Our spiritual lives are often much like this. In our efforts to walk closer to Jesus, many times we feel like we’re coming up short. We see our inadequacies and failures, and we determine that we must simply try harder. So we add more to our spiritual hard drive. We start teaching another Bible study. We increase our giving. We read more Christian books. We memorize more verses. And while all of these things are good, they don’t fix the problem. That’s because the problem isn’t about activity. The problem is much deeper. The problem is in the heart. Eventually, the result is always the spiritual “blue screen of death.”
Maybe as you read this, you’re already there. You’ve done it all: served on the committees;
attended all the services and meetings; gone on the mission trips; etc. And you’ve reached the point of complete spiritual burn out. You’ve been forced to step away from the grind of Christianity. You’re on the sidelines waiting for enough energy to jump back in again. But now you’re worried that this time the energy won’t return.

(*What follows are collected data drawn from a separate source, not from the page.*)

Relaxed surfaces of Ba4Nb2O9 (P-62m)

Miller indices refer to the conventional cell with roughly a = 10.2 Å, c = 8.4 Å. A slab's termination, or an adsorbate's site, needn't be the most stable one. Unless it was free, the lattice is the bulk crystal's, which may come from another functional.

A (10-11) slab (24 Ba, 12 Nb and 54 O atoms), relaxed in PBEsol with the first 35 atoms held:
90
Lattice="10.2153 0 0 5.1076 12.2057 0 0 0 29.407" pbc="T T F"
O 6.771 5.166 12.437
O 9.378 11.369 12.369
Ba 3.293 1.66 12.538
O 11.011 7.692 12.605
O 8.635 1.426 12.76
Nb 10.215 9.746 12.767
O 4.151 4.278 13.281
Ba 6.818 10.214 13.258
O 9.259 4.125 13.427
O 11.89 10.318 13.368
O 0.901 0.573 13.571
Ba 8.6 6.663 13.583
Nb 10.215 2.566 13.773
O 4.4 8.932 13.995
Ba 6.806 2.888 14.122
O 1.664 3.237 14.271
O 9.378 9.267 14.367
Ba 13.845 11.587 14.704
O 4.27 1.702 15.04
O 6.771 7.732 15.136
Ba 11.914 8.081 15.285
O 9.508 2.037 15.412
Nb 5.108 8.403 15.634
Ba 3.493 4.306 15.824
O 6.009 10.396 15.836
O 6.782 0.651 16.039
O 4.151 6.844 15.98
Ba 1.71 0.755 16.149
O 9.259 6.691 16.126
Nb 5.108 1.223 16.64
O 13.743 9.543 16.647
O 5.903 3.277 16.802
Ba 8.4 9.309 16.869
O 11.879 5.803 16.97
O 9.378 11.805 17.038
O 4.018 3.207 8.052
Ba 3.662 5.625 8.815
O 6.75 1.871 8.995
O 9.201 8.148 9.075
Ba 1.892 2.091 9.331
Nb 5.192 2.678 9.433
O 5.932 4.586 9.702
O 4.177 1.098 9.913
O 11.961 6.962 9.915
Ba 8.756 10.729 9.882
O 9.434 1.133 10.021
Ba 7.167 6.924 10.243
Nb 10.337 7.69 10.473
O 3.41 3.898 10.62
O 10.979 9.64 10.74
Ba 8.394 3.457 10.839
O 9.434 6.024 10.889
O 6.775 12.116 10.857
Ba 6.891 0.118 11.064
O 4.584 6.465 11.117
O 5.762 2.712 11.536
Nb 10.215 0.489 11.568
O 10.947 2.571 11.68
O 8.565 8.718 11.66
Nb 5.082 4.708 11.751
Ba 13.415 8.677 11.811
O 14.452 11.053 11.78
Ba 11.822 5.031 12.222
O 14.58 12.173 17.46
O 3.411 2.247 17.64
Ba 6.781 5.893 17.586
O 10.99 8.373 17.604
Nb 10.179 6.254 17.687
O 5.806 8.437 17.68
Ba 8.225 2.277 17.842
Nb 5.093 10.487 17.877
O 9.632 4.491 18.07
Ba 11.866 10.725 18.385
O 4.182 4.925 18.492
O 6.777 11.05 18.539
O 5.771 1.318 18.628
Ba 3.199 7.526 18.611
O 8.668 7.307 18.743
Nb 5.049 3.266 18.938
Ba 1.847 4.104 19.327
O 6.683 3.928 19.41
O 4.27 9.939 19.405
O 9.347 9.917 19.407
Ba 3.606 0.208 19.559
O 11.107 6.46 19.559
Nb 10.226 8.25 19.999
Ba 7.086 8.865 20.197
O 3.917 2.776 20.326
O 11.859 9.043 20.292
O 9.152 8.107 21.452

A (10-10) slab (24 Ba, 12 Nb and 54 O atoms), relaxed in PBEsol with the first 54 atoms held:
90
Lattice="8.4093 0 0 0 10.2153 0 0 0 33.4097" pbc="T T F"
Ba 0 1.478 12.282
Ba 4.205 1.878 12.282
O 1.842 3.433 12.282
O 6.567 3.433 12.282
Nb 2.672 5.108 12.282
Nb 5.737 5.108 12.282
O 4.205 6.699 12.282
Ba 1.994 8.505 12.282
Ba 6.416 8.505 12.282
O 2.343 0.707 13.718
O 6.067 0.707 13.718
O 4.205 4.312 13.66
O 1.842 5.945 13.732
O 6.567 5.945 13.732
O 0 9.314 13.926
O 0 1.58 15.102
Ba 4.205 6.723 15.079
Nb 1.52 0 15.23
Nb 6.89 0 15.23
Ba 1.994 3.409 15.224
Ba 6.416 3.409 15.224
Ba 0 6.923 15.425
O 2.343 8.552 15.374
O 6.067 8.552 15.374
O 2.343 0.956 16.599
O 6.067 0.956 16.599
O 0 4.428 16.747
O 0 9.536 16.663
O 2.343 6.064 16.81
O 6.067 6.064 16.81
Ba 0 1.815 17.985
O 2.343 3.444 18.036
O 6.067 3.444 18.036
Nb 1.52 5.108 18.179
Nb 6.89 5.108 18.179
Ba 1.994 8.517 18.186
Ba 6.416 8.517 18.186
Ba 4.205 1.615 18.331
O 0 6.688 18.307
O 0 4.207 19.484
O 1.842 0.837 19.678
O 6.567 0.837 19.678
O 2.343 5.815 19.692
O 6.067 5.815 19.692
O 4.205 9.42 19.75
Nb 2.672 0 21.128
Nb 5.737 0 21.128
O 4.205 1.591 21.128
Ba 1.994 3.397 21.128
Ba 6.416 3.397 21.128
Ba 0 6.586 21.128
Ba 4.205 6.985 21.128
O 1.842 8.541 21.128
O 6.567 8.541 21.128
O 2.411 1.125 8.116
O 5.998 1.125 8.116
O 0 9.496 8.217
Nb 1.556 10.213 9.236
Nb 6.853 10.213 9.236
Ba 0 7.202 9.306
O 2.365 8.495 9.403
O 6.044 8.495 9.403
O 0 1.58 9.58
Ba 2.066 3.103 9.573
Ba 6.344 3.103 9.573
Ba 4.205 6.836 9.58
O 1.887 5.86 10.737
O 6.523 5.86 10.737
O 2.278 0.795 10.835
O 6.132 0.795 10.835
O 4.205 4.284 10.912
O 0 9.149 10.857
O 4.205 9.392 22.498
O 0 4.042 22.552
O 2.278 5.903 22.575
O 6.132 5.903 22.575
O 1.887 0.752 22.673
O 6.523 0.752 22.673
Ba 4.205 1.728 23.829
O 0 6.687 23.829
Ba 2.066 8.21 23.837
Ba 6.344 8.21 23.837
O 2.365 3.387 24.007
O 6.044 3.387 24.007
Ba 0 2.094 24.104
Nb 1.556 5.106 24.174
Nb 6.853 5.106 24.174
O 0 4.389 25.193
O 2.411 6.233 25.294
O 5.998 6.233 25.294

A (10-11) slab (24 Ba, 12 Nb and 54 O atoms), relaxed in PBEsol with the first 32 atoms held:
90
Lattice="10.2153 0 0 5.1076 12.2057 0 0 0 27.9316" pbc="T T F"
Ba 6.806 0.14 11.8
O 4.4 6.367 11.864
Nb 10.215 0.472 12.139
O 5.787 2.618 12.196
O 8.624 8.69 12.224
Ba 13.445 8.69 12.224
O 10.895 2.557 12.253
Nb 5.108 4.703 12.31
Ba 11.914 5.035 12.649
O 14.616 11.014 12.584
O 9.378 11.369 12.937
O 6.771 5.166 13.006
Ba 3.293 1.66 13.106
O 11.011 7.692 13.174
O 8.635 1.426 13.328
Nb 10.215 9.746 13.335
O 4.151 4.278 13.85
Ba 6.818 10.214 13.827
O 11.89 10.318 13.937
O 9.259 4.125 13.995
O 0.901 0.573 14.139
Ba 8.6 6.663 14.151
Nb 10.215 2.566 14.342
O 4.4 8.932 14.563
Ba 6.806 2.888 14.69
O 1.664 3.237 14.839
O 9.378 9.267 14.936
Ba 13.845 11.587 15.272
O 4.27 1.702 15.608
O 6.771 7.732 15.705
Ba 11.914 8.081 15.854
O 9.508 2.037 15.98
O 14.06 10.277 7.566
O 5.347 7.391 7.919
Ba 8.69 1.239 8.168
Nb 4.949 9.097 8.499
O 4.074 3.177 8.61
Ba 11.749 9.207 8.769
O 9.885 3.015 8.953
Ba 3.748 5.731 9.291
O 6.751 1.887 9.516
O 9.435 8.229 9.544
O 6.446 9.612 9.455
O 3.678 8.568 9.735
Ba 1.792 2.246 9.772
Nb 5.121 2.651 10.038
Ba 7.077 7.013 10.247
O 5.913 4.577 10.321
Ba 8.54 10.751 10.425
O 4.274 1.014 10.475
O 11.815 6.962 10.48
O 9.173 0.742 10.611
Ba 8.47 3.477 11.179
O 3.481 3.767 11.186
Nb 10.201 7.628 11.162
O 11.049 9.702 11.236
O 9.271 6.04 11.442
O 1.682 0.014 11.48
Nb 5.09 8.337 16.186
Ba 3.478 4.267 16.392
O 5.953 10.367 16.353
O 6.763 1.026 16.523
O 10.186 6.261 16.459
O 3.938 6.856 16.533
Ba 1.567 0.564 16.785
Nb 4.983 0.937 17.171
O 13.71 9.569 17.175
O 9.625 11.39 17.307
Ba 8.198 9.147 17.509
O 14.496 12.081 18.069
O 3.624 2.131 18.203
O 5.688 8.43 18.197
Ba 8.318 2.106 18.312
O 5.478 4.307 18.342
Nb 10.417 6.194 18.272
O 11.459 7.925 18.401
Nb 5.072 10.356 18.506
O 12.163 5.294 18.618
Ba 11.984 10.579 18.795
O 6.741 11.006 18.917
O 5.899 1.174 18.999
O 9.562 4.524 18.969
O 8.975 7.18 19.016
Ba 3.571 7.252 19.104
Nb 5.177 2.939 19.596
Ba 1.664 3.21 19.748
Ba 7.331 5.582 19.715
O 14.152 9.862 19.911
O 6.764 3.27 20.486
O 3.832 3.403 20.767

A (11-22) slab (48 Ba, 24 Nb and 108 O atoms), relaxed in PBEsol with the first 66 atoms held:
180
Lattice="13.2313 0 0 0 17.6934 0 0 0 28.7848" pbc="T T F"
Ba 0.179 0 12.693
Ba 6.746 3.143 12.733
Nb 4.379 5.898 12.714
Nb 10.986 8.847 12.704
Nb 4.379 11.796 12.714
Ba 6.746 14.55 12.733
O 6.565 6.026 12.882
Ba 13.207 6.05 12.86
Ba 6.486 8.847 12.947
O 13.189 8.847 12.875
Ba 13.207 11.644 12.86
O 6.565 11.668 12.882
O 2.571 5.754 13.135
O 9.166 8.847 13.127
O 2.571 11.939 13.135
Ba 9.235 0 13.267
Ba 9.244 5.905 13.259
Ba 9.244 11.789 13.259
Ba 2.766 2.942 13.427
Ba 2.757 8.847 13.435
Ba 2.766 14.751 13.427
O 2.881 0 13.529
O 9.492 3.093 13.507
O 9.492 14.601 13.507
O 4.82 4.465 14.318
O 4.82 13.228 14.318
O 11.346 7.469 14.392
O 11.346 10.225 14.392
O 4.649 7.202 14.459
O 4.649 10.491 14.459
O 0.651 4.318 14.716
O 0.651 13.376 14.716
O 7.162 1.45 14.777
O 7.162 16.243 14.777
O 0.458 1.436 14.875
O 0.458 16.257 14.875
O 7.572 4.529 15.088
Nb 6.31 5.898 15.06
Nb 12.934 8.847 15.07
Nb 6.31 11.796 15.06
O 7.572 13.165 15.088
O 0.877 7.396 15.178
O 7.38 7.41 15.246
O 0.877 10.297 15.178
O 7.38 10.283 15.246
Nb 7.043 0 15.95
Ba 9.467 8.847 15.94
Nb 0.435 2.949 15.96
Ba 2.802 5.703 15.979
Ba 2.802 11.99 15.979
Nb 0.435 14.744 15.96
O 9.245 0 16.122
O 2.621 2.821 16.129
Ba 9.264 2.797 16.107
O 2.621 14.873 16.129
Ba 9.264 14.896 16.107
Ba 2.542 0 16.194
O 5.223 0 16.373
O 11.859 3.093 16.382
O 11.859 14.601 16.382
Ba 5.3 2.942 16.506
Ba 5.291 8.847 16.513
Ba 5.3 14.751 16.506
Ba 12.045 0 16.681
Ba 12.054 5.905 16.673
Ba 12.054 11.789 16.673
O 8.379 1.435 8.469
O 1.83 1.6 8.485
O 8.36 4.563 8.51
O 8.332 13.101 8.475
O 1.815 16.168 8.498
O 8.424 16.23 8.461
O 3.072 11.121 8.666
O 3.271 5.543 8.833
O 9.935 8.418 8.808
O 0.044 5.413 8.857
O 13.12 11.303 8.875
O 6.665 8.424 9.009
Nb 8.349 14.693 9.438
Nb 1.791 0.048 9.477
Nb 8.323 2.966 9.466
Ba 10.436 5.691 9.548
Ba 10.306 0.016 9.635
Ba 3.792 8.792 9.594
Nb 1.576 11.581 9.63
Ba 10.41 11.946 9.57
Ba 3.841 2.832 9.695
O 10.435 2.848 9.749
Nb 1.668 5.689 9.72
O 10.446 14.658 9.729
Ba 3.796 14.933 9.727
Ba 13.086 2.773 9.775
Nb 8.363 8.645 9.754
Ba 12.718 8.829 9.809
O 3.904 17.668 9.802
O 13.144 0.041 9.889
O 6.482 2.954 9.934
Ba 6.433 5.739 9.873
O 6.51 14.743 9.945
Ba 13.131 15.061 9.861
Ba 6.73 17.683 9.852
Ba 6.527 11.978 9.979
O 1.633 13.283 10.405
O 1.544 7.391 10.476
O 8.341 10.319 10.589
O 1.596 4.291 10.95
O 8.343 7.196 10.903
O 1.516 10.26 10.913
O 8.729 4.257 11.207
O 8.647 13.339 11.206
O 2.096 1.3 11.25
O 8.607 1.548 11.288
O 8.727 16.071 11.267
O 2.056 16.293 11.28
O 4.604 4.501 11.55
O 11.193 10.247 11.516
O 4.586 13.187 11.533
O 11.207 7.385 11.58
O 4.506 10.278 11.638
O 4.467 7.44 11.671
Nb 3.697 0 11.842
Nb 10.263 2.935 11.796
O 11.498 4.369 11.849
Nb 10.265 14.687 11.78
O 11.344 13.117 11.892
O 11.529 16.051 11.971
O 11.267 1.362 12.108
O 4.777 1.512 12.103
O 4.747 16.141 12.097
O 5.49 5.661 16.809
O 12.061 8.889 16.835
O 5.448 11.897 16.803
O 0.845 4.352 17.636
O 0.902 13.336 17.619
O 7.375 1.406 17.703
O 7.382 16.354 17.72
O 0.712 1.58 17.757
O 9.847 4.805 17.768
O 9.881 12.541 17.768
O 0.71 16.108 17.761
O 3.259 7.901 17.895
Nb 8.919 0.018 18.321
Nb 2.347 14.701 18.332
Nb 2.301 3.017 18.353
O 3.584 13.337 18.524
O 3.479 1.533 18.622
O 10.092 1.487 18.555
O 3.43 4.473 18.632
O 3.449 16.239 18.619
O 10.097 16.252 18.602
O 9.697 7.586 18.899
Ba 5.522 0.018 18.978
Ba 12.078 3.147 19.074
O 5.889 8.889 19.104
Ba 12.125 14.551 19.051
Ba 5.401 6.208 19.18
Ba 5.602 11.505 19.203
Ba 11.8 8.935 19.348
O 11.96 11.672 19.315
Nb 9.874 5.711 19.351
O 11.896 6.014 19.357
Ba 1.582 0.026 19.599
Nb 2.977 8.631 19.567
Nb 9.829 12.076 19.566
O 1.137 8.521 19.797
O 3.281 10.479 19.847
O 7.953 12.607 19.799
Ba 1.268 5.785 19.921
Ba 1.25 11.96 19.881
O 8.064 0.078 20.025
Ba 8.297 2.872 20.001
O 1.383 2.985 20.002
O 8.007 5.676 19.973
O 1.436 14.63 19.993
O 9.639 10.286 20.135
Ba 8.37 15.005 20.24
Ba 7.927 8.488 20.335
O 10.209 4.166 20.522
O 10.32 13.621 20.591
O 3.499 7.243 20.68

A (11-20) slab (24 Ba, 12 Nb and 54 O atoms), relaxed in PBEsol with the first 39 atoms held:
90
Lattice="8.4093 0 0 0 17.6934 0 0 0 24.4958" pbc="T T F"
O 0 4.382 10.457
O 0 13.312 10.457
O 4.205 7.469 10.573
O 4.205 10.225 10.573
O 0 1.644 10.679
O 0 16.049 10.679
O 2.343 3.093 11.441
O 6.067 3.093 11.441
O 2.343 14.601 11.441
O 6.067 14.601 11.441
Ba 1.994 0 11.488
Ba 6.416 0 11.488
Ba 1.994 5.905 11.476
Ba 6.416 5.905 11.476
O 1.842 8.847 11.452
O 6.567 8.847 11.452
Ba 1.994 11.789 11.476
Ba 6.416 11.789 11.476
Ba 4.205 8.847 13.008
Ba 0 3.143 13.071
Ba 0 14.55 13.071
O 4.205 0 13.294
Ba 4.205 2.797 13.27
O 0 6.026 13.305
O 0 11.668 13.305
Ba 4.205 14.896 13.27
Ba 0 8.847 13.407
O 2.343 4.529 13.929
O 6.067 4.529 13.929
O 2.343 13.165 13.929
O 6.067 13.165 13.929
O 1.842 1.45 14.048
O 6.567 1.45 14.048
O 1.842 16.243 14.048
O 6.567 16.243 14.048
O 2.343 7.41 14.178
O 6.067 7.41 14.178
O 2.343 10.283 14.178
O 6.067 10.283 14.178
Ba 4.205 0 8.114
Ba 0 5.603 8.196
Ba 0 12.09 8.196
Ba 4.205 6.171 8.306
Ba 4.205 11.523 8.306
O 0 2.846 8.368
O 4.205 8.847 8.363
O 0 14.848 8.368
Ba 0 0 8.508
O 2.331 4.448 8.89
O 6.078 4.448 8.89
O 2.331 13.245 8.89
O 6.078 13.245 8.89
O 1.837 7.308 9.006
O 6.573 7.308 9.006
O 1.837 10.385 9.006
O 6.573 10.385 9.006
O 2.377 1.386 9.096
O 6.033 1.386 9.096
O 2.377 16.307 9.096
O 6.033 16.307 9.096
Nb 1.554 2.963 9.73
Nb 6.855 2.963 9.73
Nb 2.629 8.847 9.742
Nb 5.78 8.847 9.742
Nb 1.554 14.73 9.73
Nb 6.855 14.73 9.73
Nb 2.695 0 14.916
Nb 5.714 0 14.916
Nb 1.506 5.874 14.923
Nb 6.903 5.874 14.923
Nb 1.506 11.819 14.923
Nb 6.903 11.819 14.923
O 0 4.378 15.483
O 0 13.316 15.483
O 4.205 1.467 15.592
O 4.205 16.227 15.592
O 0 7.272 15.736
O 0 10.421 15.736
Ba 2.073 2.94 16.297
Ba 6.337 2.94 16.297
Ba 1.941 8.847 16.318
Ba 6.469 8.847 16.318
Ba 2.073 14.753 16.297
Ba 6.337 14.753 16.297
O 1.899 0 16.557
O 6.51 0 16.557
O 2.3 5.614 16.552
O 6.109 5.614 16.552
O 2.3 12.079 16.552
O 6.109 12.079 16.552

When a computer crashes, sometimes all you can do is reboot it. That may mean you’ve lost everything on the hard drive, and that you have to start all over again. And while that’s not a pleasant experience, it’s the only way to get the computer to work again.
It’s the same thing with a spiritual crash. You have to start over again. Forget all the extras that we’ve attached to religion; all of the things that 2,000 years of church tradition have convinced us we must be doing in order to be faithful. It isn’t always a pleasant experience, but in the end, it’s the only way to get our hearts working again.
The religion of Jesus’ day wasn’t any different than it is today. They had accumulated countless traditions and rituals and ideas that they believed helped them more faithfully walk with God. They fasted every Monday and Thursday. They performed a ritual washing ceremony before eating anything. They developed specific rules and regulations designed to protect them from violating the Sabbath. There wasn’t anything substantively wrong with these traditions. The problem was, these traditions began to become what their faith was all about. Does this sound familiar?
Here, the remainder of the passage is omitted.